I congratulate Johann Lamont on bringing this important matter before the Parliament. The Social Inclusion, Housing and Voluntary Sector Committee happened upon the issue while considering the housing stock transfer. We received a lot of evidence telling us that there was a skills shortage problem and, at the same time, an economic opportunity that has to be grasped.

Like others, I have no expertise in this area, although I once worked on a distillery warehouse construction site when I was a student—I do not know whether that counts as relevant experience. The issue of planning is important. The stock transfer alone has the potential to create something like 3,000 additional jobs in construction. Assuming that a large portion of that number will be skilled tradespeople not labourers, it will take three or four years to train them.
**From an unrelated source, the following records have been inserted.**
formula & system & functional & remark & result \\
\hline
SiHCl3 adsorbed on Co/Si-terminated CoSi2(110) & - & rev-vdW-DF2 & some starts fell apart, so it may be short-lived & d(Cl_ads–Co_surf), shortest 2.57 Å; longest Cl-Si bond length in the adsorbate 2.09 Å; intra-adsorbate Si–H bond length 1.48 Å \\
O-vacancy defect in amorphous InGaZnO$_4$ & 168-atom sample no. 8, Fermi level at the conduction band minimum, against ½O2 & HISS & a learned potential made the glass; not checked against measurements; corrected for the glass's own relaxation & defect formation energy at the lowest-energy site, q = +2 3.16 eV \\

According to DFT-r2SCAN, O₉Pb₂SrTi₃ (Amm2) has a formation energy from the elements of -2.88 eV per atom.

First-principles data

| crystal | symmetry | method | result |
|---|---|---|---|
| As1 N1 V2 | P6$_3$/mmc | DFT-r2SCAN | resistivity times mean free path along worst axis 17.7 ×10⁻¹⁶ Ω m² |
| Hf2 Pt9 Zn1 | P4/mmm | DFT-r2SCAN | resistivity times mean free path along worst axis 21.4 ×10⁻¹⁶ Ω m² |
| Ca3 Ga3 Pt1 Si2 | P-62m | DFT-r2SCAN | resistivity times mean free path along worst axis 32.8 ×10⁻¹⁶ Ω m² |
| Co2 Cr1 Ni1 | R-3m | DFT-r2SCAN | resistivity times mean free path along worst axis 13.1 ×10⁻¹⁶ Ω m²; spin polarisation of current -15 % |
| Zr3Ni8In | R3m | DFT-r2SCAN | resistivity times mean free path along worst axis 18.7 ×10⁻¹⁶ Ω m²; spin polarisation of current 27 % |
| La3Pd2Sn7 | Cmmm | DFT-r2SCAN | resistivity times mean free path along worst axis 53.5 ×10⁻¹⁶ Ω m² |
| Ga5 Rh4 Y2 | Fmmm | DFT-r2SCAN | resistivity times mean free path along worst axis 28.3 ×10⁻¹⁶ Ω m² |
| SrAm2Se4 | I-42d | r2SCAN+rVV10 | resistivity times mean free path along worst axis 103 ×10⁻¹⁶ Ω m²; spin polarisation of current 100 % |
| CrRh9Ir2 | P4/mmm | DFT-r2SCAN | resistivity times mean free path along worst axis 7.14 ×10⁻¹⁶ Ω m²; spin polarisation of current 34 % |
| LuPd2Si2 | I4/mmm | DFT-r2SCAN | resistivity times mean free path along worst axis 14.3 ×10⁻¹⁶ Ω m² |
| In1 Mg1 Pt2 Sr1 | I-4m2 | DFT-r2SCAN | resistivity times mean free path along worst axis 15.5 ×10⁻¹⁶ Ω m² |
| Cu10 Hf1 Sr1 | Pmmm | DFT-r2SCAN | resistivity times mean free path along worst axis 18.6 ×10⁻¹⁶ Ω m² |
| Bi1 Ir1 O8 Zn2 | Cmmm | DFT-r2SCAN | resistivity times mean free path along worst axis 164 ×10⁻¹⁶ Ω m² |
| Al1 Ga2 Nb1 | I4/mmm | DFT-r2SCAN | resistivity times mean free path along worst axis 109 ×10⁻¹⁶ Ω m² |
| C1 Sb1 Sc3 | Cmmm | DFT-r2SCAN | resistivity times mean free path along worst axis 32.3 ×10⁻¹⁶ Ω m² |
| Ga4 Sc1 | Imma | DFT-r2SCAN | resistivity times mean free path along worst axis 21.7 ×10⁻¹⁶ Ω m² |
| ZrZnAl | P63/mmc | DFT-r2SCAN | resistivity times mean free path along worst axis 30.5 ×10⁻¹⁶ Ω m² |
| B1 In2 Ir2 | Immm | DFT-r2SCAN | resistivity times mean free path along worst axis 23.4 ×10⁻¹⁶ Ω m² |
| C2 Co1 Mn1 Sc1 | I-4m2 | DFT-r2SCAN | resistivity times mean free path along worst axis 12.3 ×10⁻¹⁶ Ω m² |
| La2CuN | Cmcm | DFT-r2SCAN | resistivity times mean free path along worst axis 32.1 ×10⁻¹⁶ Ω m² |
| Al3 La5 Mg1 | P6$_3$/mcm | DFT-r2SCAN | resistivity times mean free path along worst axis 29.0 ×10⁻¹⁶ Ω m² |
| La1 Ni2 | C2/m | DFT-r2SCAN | resistivity times mean free path along worst axis 27.8 ×10⁻¹⁶ Ω m² |
| K2 S4 U1 Y1 | P2/m | r2SCAN+rVV10 | resistivity times mean free path along worst axis 403 ×10⁻¹⁶ Ω m²; spin polarisation of current 100 % |
| Ag3 Pd1 Sr3 | C2/m | DFT-r2SCAN | resistivity times mean free path along worst axis 32.1 ×10⁻¹⁶ Ω m² |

{"compound": "PbZn₄Te₂Se₃", "space_group": "Cm", "system": "fixed PbCd₄Te₂Se₃ cell", "method": "DFT (r2SCAN)", "low-frequency dielectric constant": 16}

* monoclinic zirconium(IV) oxide, Mo_Zr defect, net magnetization 2 μB (q = 0), 3 μB (q = -1): r2SCAN + one-dimensional multiphonon theory with HSE06 coupling (remark: from an extrapolated curve; such values missed their lab check badly, and real capture can be far faster) direct multiphonon electron capture cross-section at room temperature, charge state 0 4.4e-16 cm²
* gas-phase reaction ZrCl(OMe)3 → ZrCl(OMe)2 + OMe: a collision-limit estimate on PBE0-D3(BJ) (remark: not checked against measurements) maximum possible log10 k∞ at 200 °C, k∞ in s⁻¹ -30.2, maximum possible log10 k∞ at 300 °C, k∞ in s⁻¹ -21.4, maximum possible log10 k∞ at 400 °C, k∞ in s⁻¹ -15.2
- fluorite-type barium difluoride: revTPSS (remark: without LO-TO splitting) ω_max(Γ) 234 cm-1 [measured: highest zone-centre phonon = 240.9 cm⁻¹ (fluorite, single crystal, 300 K, Raman spectroscopy)]
- monoclinic HfO2 [P21/c]: HSE06 hybrid DFT a-axis length 5.113 Å, b 5.163 Å, lattice parameter c 5.285 Å, lattice angle β 99.60 degrees [measured: a = 5.116, b = 5.172, c = 5.295 Å (on the paper's own axes)]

r2SCAN on HSE06 geometries predicts that the H–As complex (H_i–As_Si) in alpha-quartz SiO2 in P3221, trigonal (charge -1, spin 1/2, about C1 symmetry, nucleus: O with 1 Si at 1.58 Å and 1 As at 1.98 Å, 1.98 Å from the atom with the most spin) (remark: this charge is never the stable one) has a nuclear quadrupole coupling constant of ¹⁷O of 3.57 MHz and an integrated spin magnetization in the atom's Voronoi volume of 0.058 electrons.
r2SCAN on HSE06 geometries gives the O–H complex (O_i–H_i) in HfO2 in Pca21, orthorhombic (charge 0, spin 1/2, about C1 symmetry, nucleus: O with 1 O at 2.05 Å and 3 Hf at 2.09 to 2.22 Å, 2.05 Å from the atom with the most spin) (remark: this charge is never the stable one; the electron may be partly the host's own) a nuclear quadrupole coupling constant of ¹⁷O of -5.36 MHz and an integrated spin magnetization in the atom's Voronoi volume of 0.412 electrons.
Calculated properties

Q: What does transition-state theory on optB88-vdW//r2SCAN+rVV10 give for MoCl5 adsorbed on a full inhibitor layer of trimethoxy(propyl)silane (bound by Si(nPr)(OMe)3 + H* → SiC5H13O2* + CH4O; 2.8 per nm²) on amorphous SiO2 with 4.1 OH per nm² (1.45 nm² cell) (remark: not checked against measurements; one patch of a glass that a learned potential made; the slab has a lower form; with estimated vibrations)?
A: The log10[k_des,mol (s⁻¹)] at 250 °C is 11.4 and the log10[k_des,mol (s⁻¹)] at 400 °C is 12.6.

Task: estimate the transition-state theory on r2SCAN+rVV10 result for dichlorobis(cyclopentadienyl)hafnium adsorbed on a full inhibitor layer of (dimethylamino)trimethylsilane (bound by SiMe3(NMe2) → SiC5H14N* + ½ H2; 1.9 per nm²) on bare Ru(0001) (1.57 nm² cell) (remark: not checked against measurements; with estimated vibrations).
Answer: log10[k_des,mol (s⁻¹)] at 150 °C 12.2

Task: estimate the transition-state theory on optB88-vdW//r2SCAN+rVV10 result for tricarbonyl(cycloheptatriene)molybdenum adsorbed on a full inhibitor layer of acetic acid (bound by AcOH → C2H3O2* + ½ H2; 7.4 per nm²), less one molecule per cell, on clean W(110) (A = 1.48 nm² per cell) (remark: not checked against measurements; with estimated vibrations).
Answer: log10[k_des,mol (s⁻¹)] at 150 °C 11.5 and log10[k_des,mol (s⁻¹)] at 250 °C 12.8

Task: estimate the transition-state theory on optB88-vdW//r2SCAN+rVV10 result for bis(ethylcyclopentadienyl)ruthenium adsorbed on a full inhibitor layer of butylphosphonic acid (bound by BuPO3H2 → PC4H10O3* + ½ H2; 5.4 per nm²), less one molecule per cell, on clean Cu(111) (A = 1.48 nm² per cell) (remark: not checked against measurements; the reference layer relaxed to a lower form; with estimated vibrations).
Answer: log10[k_des,mol (s⁻¹)] at 150 °C 11.3 and log10[k_des,mol (s⁻¹)] at 250 °C 12.7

It will be a while before the stock transfer gets off the ground, but we can clearly see that there is a time lag problem.

It is important that we get together the various interest groups, such as the council, the Scottish Executive and the colleges. Johann Lamont did not mention the colleges much, but I will mention that South Lanarkshire College has a specialism in construction and has had to lay off staff in the past year as a result of a lack of demand for their services. That is a ludicrous situation and we must deal with it.

We have to get a programme in place, monitor it and identify recruits from the areas in need. As work will be done on the houses in those areas, it seems reasonable that local people should benefit most. The construction industry is noted for the ebbs and flows of its business—at times there is an excess of work; at other times people are laid off. We have to create a situation in which the flow of work is steadier. When the big boost caused by the stock transfer ebbs away, there should be something to replace it.

My final point concerns the issue of safety. As all members are aware, the construction industry employs a significant number of non-employees, by which I mean technically self-employed people who are not protected to the same extent by employment legislation and, for example, do not get paid if there is no work for them. We must encourage ways of maintaining employment conditions—the unionisation of the work force is important in that respect. As for the industry's safety record, members have rightly touched not just on the number of fatalities but on the number of injuries. Although, in my former life, I progressed accident claims of that kind, I would be delighted if better safety standards in these industries resulted in a much safer environment for people to work in.

We have to get this major economic opportunity for Glasgow right; it will happen only once in this generation and we will have only ourselves to blame if we miss it. Let us put all hands on deck and make it work.